Task item: According to the passage on object detection and tracking for mobile robots, what do the leading vision-based paradigms for multi-object tracking heavily rely on?

Document passage:
------------------------------------------------------------------------

Through object detection and tracking, autonomous systems become aware of their whereabouts and determine their future motion. The leading vision-based paradigms for multi-object tracking [8, 3] heavily relies on robust object detectors [35, 10, 34], which i) can currently detect only object classes that are observed frequently and ii) are trained using huge quantities of carefully labeled samples.

On the other hand, mobile robots experience a continuous stream of sensory data and need to operate in a physical 3D world. Furthermore, our world is inherently open-set [9, 5] and populated with unknown dynamic objects (Fig. 1). It is therefore crucial for future mobile robots to continuously model and learn from previously unseen objects – especially if they can move and pose a safety hazard. Motivated by these challenges, my main research drive is to enable future mobile robots to adapt to novel environments and to learn about objects and their behavioral patterns automatically, without exhaustive human supervision.

------------------------------------------------------------------------

Dataset extract:
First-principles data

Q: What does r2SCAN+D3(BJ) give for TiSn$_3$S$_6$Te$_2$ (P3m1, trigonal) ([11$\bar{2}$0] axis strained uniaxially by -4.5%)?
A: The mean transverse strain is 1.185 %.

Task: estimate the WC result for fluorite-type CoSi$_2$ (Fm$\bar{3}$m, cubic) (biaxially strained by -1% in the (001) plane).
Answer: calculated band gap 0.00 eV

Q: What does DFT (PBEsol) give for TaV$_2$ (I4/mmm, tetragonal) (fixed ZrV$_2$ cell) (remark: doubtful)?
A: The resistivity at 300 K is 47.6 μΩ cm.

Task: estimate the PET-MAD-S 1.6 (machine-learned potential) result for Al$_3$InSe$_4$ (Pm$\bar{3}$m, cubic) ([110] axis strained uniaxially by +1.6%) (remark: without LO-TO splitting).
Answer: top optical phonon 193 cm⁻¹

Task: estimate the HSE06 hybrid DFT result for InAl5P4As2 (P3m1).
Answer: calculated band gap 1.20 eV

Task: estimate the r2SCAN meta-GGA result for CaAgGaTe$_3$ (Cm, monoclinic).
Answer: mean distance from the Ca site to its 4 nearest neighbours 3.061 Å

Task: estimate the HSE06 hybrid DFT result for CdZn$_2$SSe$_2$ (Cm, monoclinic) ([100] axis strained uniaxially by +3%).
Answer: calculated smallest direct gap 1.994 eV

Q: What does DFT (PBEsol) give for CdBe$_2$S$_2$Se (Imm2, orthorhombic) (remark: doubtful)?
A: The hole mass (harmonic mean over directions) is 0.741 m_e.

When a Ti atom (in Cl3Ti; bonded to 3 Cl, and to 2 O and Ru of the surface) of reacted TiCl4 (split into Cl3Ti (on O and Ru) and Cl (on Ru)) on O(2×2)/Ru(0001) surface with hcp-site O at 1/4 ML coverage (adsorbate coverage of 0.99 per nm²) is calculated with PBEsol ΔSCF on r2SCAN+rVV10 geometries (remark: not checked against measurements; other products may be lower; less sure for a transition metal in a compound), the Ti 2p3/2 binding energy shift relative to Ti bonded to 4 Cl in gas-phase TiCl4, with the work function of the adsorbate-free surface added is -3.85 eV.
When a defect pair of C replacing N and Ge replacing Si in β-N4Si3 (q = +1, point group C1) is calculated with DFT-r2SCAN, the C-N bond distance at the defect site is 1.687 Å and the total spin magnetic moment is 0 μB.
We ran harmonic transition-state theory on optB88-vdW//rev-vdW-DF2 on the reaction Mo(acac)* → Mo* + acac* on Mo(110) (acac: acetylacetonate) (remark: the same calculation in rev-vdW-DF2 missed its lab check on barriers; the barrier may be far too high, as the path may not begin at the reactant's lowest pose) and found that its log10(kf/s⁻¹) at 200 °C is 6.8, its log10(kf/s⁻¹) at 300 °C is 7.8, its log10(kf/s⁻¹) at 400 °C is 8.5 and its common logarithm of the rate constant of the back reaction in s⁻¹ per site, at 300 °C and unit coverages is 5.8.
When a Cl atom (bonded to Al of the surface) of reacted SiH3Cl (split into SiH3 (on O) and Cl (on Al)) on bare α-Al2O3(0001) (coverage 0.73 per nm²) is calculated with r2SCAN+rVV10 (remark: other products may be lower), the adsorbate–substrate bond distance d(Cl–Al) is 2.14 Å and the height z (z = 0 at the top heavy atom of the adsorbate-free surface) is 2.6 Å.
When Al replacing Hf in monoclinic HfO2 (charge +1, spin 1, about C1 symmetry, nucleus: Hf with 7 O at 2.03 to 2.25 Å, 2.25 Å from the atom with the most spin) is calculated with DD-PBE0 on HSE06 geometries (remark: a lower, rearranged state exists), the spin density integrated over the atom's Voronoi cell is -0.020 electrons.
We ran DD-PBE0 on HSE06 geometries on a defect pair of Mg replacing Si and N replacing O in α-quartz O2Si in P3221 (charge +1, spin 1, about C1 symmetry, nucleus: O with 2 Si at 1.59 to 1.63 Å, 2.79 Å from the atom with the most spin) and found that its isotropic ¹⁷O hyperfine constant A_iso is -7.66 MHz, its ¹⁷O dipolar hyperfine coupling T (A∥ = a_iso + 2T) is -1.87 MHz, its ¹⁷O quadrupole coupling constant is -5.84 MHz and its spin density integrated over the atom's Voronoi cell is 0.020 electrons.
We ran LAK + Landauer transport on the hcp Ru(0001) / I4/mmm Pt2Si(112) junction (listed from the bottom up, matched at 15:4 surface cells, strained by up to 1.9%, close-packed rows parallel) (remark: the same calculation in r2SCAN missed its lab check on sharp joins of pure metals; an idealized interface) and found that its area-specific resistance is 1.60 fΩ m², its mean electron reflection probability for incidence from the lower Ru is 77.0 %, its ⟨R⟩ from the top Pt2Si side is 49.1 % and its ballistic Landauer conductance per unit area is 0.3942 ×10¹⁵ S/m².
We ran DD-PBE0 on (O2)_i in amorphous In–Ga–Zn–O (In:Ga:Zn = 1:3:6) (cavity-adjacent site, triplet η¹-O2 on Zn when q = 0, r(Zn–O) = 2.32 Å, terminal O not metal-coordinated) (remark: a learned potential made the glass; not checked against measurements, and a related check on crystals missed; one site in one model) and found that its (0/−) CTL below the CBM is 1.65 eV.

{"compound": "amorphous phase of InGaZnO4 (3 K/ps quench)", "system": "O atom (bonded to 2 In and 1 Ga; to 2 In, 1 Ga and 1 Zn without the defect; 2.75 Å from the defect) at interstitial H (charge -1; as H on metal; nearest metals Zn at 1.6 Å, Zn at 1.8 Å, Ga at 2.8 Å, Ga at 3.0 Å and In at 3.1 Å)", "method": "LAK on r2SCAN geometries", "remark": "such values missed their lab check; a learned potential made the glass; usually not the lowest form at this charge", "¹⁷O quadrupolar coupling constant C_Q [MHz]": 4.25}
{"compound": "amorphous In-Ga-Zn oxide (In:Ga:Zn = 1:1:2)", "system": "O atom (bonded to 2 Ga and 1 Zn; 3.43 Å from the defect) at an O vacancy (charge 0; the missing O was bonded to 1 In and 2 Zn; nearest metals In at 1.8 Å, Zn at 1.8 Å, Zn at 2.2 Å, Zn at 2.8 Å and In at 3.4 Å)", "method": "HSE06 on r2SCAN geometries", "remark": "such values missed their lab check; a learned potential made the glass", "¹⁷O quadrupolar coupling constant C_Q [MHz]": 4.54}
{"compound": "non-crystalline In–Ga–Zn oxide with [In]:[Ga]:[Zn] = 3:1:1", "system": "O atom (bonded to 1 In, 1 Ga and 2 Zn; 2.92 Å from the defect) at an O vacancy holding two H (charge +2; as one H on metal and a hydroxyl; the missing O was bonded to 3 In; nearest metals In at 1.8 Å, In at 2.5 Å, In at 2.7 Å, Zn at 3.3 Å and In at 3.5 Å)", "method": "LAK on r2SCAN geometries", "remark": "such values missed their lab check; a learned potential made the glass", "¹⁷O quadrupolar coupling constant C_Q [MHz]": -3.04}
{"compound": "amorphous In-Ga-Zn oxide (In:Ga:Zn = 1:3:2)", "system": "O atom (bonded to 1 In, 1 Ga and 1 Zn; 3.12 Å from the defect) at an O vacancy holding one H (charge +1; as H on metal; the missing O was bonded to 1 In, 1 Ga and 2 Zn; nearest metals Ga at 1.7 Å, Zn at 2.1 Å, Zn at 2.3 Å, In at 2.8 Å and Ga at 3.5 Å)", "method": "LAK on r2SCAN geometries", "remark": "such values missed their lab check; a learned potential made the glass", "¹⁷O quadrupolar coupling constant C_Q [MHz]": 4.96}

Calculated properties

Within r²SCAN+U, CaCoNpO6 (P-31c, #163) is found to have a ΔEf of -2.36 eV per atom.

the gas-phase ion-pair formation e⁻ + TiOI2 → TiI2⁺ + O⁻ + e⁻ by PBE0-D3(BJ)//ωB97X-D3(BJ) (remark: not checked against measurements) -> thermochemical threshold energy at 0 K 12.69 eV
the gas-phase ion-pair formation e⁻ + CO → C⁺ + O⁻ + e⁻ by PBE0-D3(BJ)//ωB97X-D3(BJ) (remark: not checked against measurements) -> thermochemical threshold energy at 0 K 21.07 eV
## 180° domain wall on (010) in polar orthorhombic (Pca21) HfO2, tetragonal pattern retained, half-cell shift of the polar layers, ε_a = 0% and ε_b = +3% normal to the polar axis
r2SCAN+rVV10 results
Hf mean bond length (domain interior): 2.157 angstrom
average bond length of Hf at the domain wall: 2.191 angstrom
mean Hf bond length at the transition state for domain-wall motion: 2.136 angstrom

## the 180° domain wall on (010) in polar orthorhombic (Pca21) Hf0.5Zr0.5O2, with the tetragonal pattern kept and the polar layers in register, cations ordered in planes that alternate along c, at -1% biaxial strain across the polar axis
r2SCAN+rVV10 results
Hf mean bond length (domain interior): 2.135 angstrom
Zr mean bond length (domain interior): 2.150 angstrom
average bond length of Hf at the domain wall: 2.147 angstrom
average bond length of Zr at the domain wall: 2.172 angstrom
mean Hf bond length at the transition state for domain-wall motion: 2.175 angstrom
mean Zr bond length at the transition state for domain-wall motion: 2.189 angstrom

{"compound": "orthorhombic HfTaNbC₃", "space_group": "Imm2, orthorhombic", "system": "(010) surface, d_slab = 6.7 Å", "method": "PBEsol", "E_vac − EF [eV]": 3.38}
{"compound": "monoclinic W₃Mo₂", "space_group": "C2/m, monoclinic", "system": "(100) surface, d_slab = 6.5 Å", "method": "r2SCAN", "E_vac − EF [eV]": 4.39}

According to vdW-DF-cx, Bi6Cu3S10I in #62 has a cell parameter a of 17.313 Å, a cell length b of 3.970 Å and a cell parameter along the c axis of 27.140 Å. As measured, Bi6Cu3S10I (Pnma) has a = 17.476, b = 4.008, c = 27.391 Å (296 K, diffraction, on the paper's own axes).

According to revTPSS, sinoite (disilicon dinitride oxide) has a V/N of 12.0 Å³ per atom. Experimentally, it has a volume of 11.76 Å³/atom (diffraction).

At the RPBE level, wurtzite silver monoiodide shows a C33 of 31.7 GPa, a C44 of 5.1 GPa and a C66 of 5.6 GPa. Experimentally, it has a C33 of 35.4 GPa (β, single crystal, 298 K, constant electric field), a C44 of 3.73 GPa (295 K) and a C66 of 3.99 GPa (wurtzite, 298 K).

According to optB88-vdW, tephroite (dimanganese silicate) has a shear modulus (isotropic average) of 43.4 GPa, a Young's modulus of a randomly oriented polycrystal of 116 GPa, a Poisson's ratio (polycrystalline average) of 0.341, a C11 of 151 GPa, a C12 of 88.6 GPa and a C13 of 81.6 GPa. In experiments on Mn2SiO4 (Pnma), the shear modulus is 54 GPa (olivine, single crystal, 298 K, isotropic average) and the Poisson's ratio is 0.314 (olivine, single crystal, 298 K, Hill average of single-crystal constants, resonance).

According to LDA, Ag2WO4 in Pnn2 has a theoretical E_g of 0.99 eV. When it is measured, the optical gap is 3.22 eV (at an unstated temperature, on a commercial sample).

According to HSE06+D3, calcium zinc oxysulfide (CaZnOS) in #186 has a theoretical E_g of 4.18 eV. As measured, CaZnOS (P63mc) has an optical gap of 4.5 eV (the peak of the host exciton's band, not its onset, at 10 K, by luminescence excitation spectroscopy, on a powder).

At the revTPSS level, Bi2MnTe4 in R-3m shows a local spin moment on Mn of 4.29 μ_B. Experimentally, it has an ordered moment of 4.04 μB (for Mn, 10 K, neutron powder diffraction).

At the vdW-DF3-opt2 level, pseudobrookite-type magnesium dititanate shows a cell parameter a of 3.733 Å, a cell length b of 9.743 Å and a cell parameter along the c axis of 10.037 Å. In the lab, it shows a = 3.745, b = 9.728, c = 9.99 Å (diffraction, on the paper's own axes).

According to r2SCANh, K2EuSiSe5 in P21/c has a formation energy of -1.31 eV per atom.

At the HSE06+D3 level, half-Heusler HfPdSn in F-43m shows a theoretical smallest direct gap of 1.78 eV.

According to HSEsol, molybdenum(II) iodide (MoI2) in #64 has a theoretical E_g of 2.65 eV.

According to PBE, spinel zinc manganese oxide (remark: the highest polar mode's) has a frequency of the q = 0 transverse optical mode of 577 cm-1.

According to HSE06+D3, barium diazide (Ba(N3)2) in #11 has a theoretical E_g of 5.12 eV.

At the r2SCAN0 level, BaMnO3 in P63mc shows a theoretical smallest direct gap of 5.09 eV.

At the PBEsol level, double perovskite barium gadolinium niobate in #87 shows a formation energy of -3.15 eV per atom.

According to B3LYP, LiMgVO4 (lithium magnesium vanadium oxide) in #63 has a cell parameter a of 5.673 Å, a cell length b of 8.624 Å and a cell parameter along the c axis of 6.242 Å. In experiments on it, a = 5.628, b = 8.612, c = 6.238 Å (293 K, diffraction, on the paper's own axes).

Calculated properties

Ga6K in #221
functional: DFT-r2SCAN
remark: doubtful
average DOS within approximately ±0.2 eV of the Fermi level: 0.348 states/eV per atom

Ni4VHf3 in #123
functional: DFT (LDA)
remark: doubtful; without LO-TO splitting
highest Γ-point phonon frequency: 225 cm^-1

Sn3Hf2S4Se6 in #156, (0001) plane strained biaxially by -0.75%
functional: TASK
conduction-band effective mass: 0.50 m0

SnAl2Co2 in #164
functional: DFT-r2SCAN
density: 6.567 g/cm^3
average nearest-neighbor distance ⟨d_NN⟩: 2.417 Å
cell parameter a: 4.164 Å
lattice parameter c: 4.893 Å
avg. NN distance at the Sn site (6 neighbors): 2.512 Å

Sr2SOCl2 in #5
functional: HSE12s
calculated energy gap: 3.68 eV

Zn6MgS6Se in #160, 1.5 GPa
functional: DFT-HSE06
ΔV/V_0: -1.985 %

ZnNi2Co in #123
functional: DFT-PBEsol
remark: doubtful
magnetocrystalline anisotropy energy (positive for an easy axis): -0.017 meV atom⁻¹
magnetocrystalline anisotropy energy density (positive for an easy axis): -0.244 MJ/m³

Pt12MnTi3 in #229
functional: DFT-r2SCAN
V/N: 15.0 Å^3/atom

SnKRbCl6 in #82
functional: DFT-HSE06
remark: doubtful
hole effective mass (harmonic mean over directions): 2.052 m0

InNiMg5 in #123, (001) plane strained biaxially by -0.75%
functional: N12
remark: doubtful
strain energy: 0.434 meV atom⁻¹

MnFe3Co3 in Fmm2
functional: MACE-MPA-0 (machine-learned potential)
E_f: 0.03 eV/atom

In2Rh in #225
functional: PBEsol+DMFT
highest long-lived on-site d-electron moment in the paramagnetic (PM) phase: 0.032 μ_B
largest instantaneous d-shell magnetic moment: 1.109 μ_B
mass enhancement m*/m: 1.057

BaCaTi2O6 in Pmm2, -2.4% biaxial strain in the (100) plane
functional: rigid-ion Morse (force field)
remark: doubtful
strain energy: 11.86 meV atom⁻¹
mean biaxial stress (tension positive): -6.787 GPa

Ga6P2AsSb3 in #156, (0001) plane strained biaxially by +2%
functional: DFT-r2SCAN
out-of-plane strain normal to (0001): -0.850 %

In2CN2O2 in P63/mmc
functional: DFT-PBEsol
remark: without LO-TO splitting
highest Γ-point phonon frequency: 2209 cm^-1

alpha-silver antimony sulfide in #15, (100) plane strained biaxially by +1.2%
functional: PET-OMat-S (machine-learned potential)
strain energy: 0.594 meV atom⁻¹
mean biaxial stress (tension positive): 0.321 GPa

------------------------------------------------------------------------

Result below: Robust object detectors.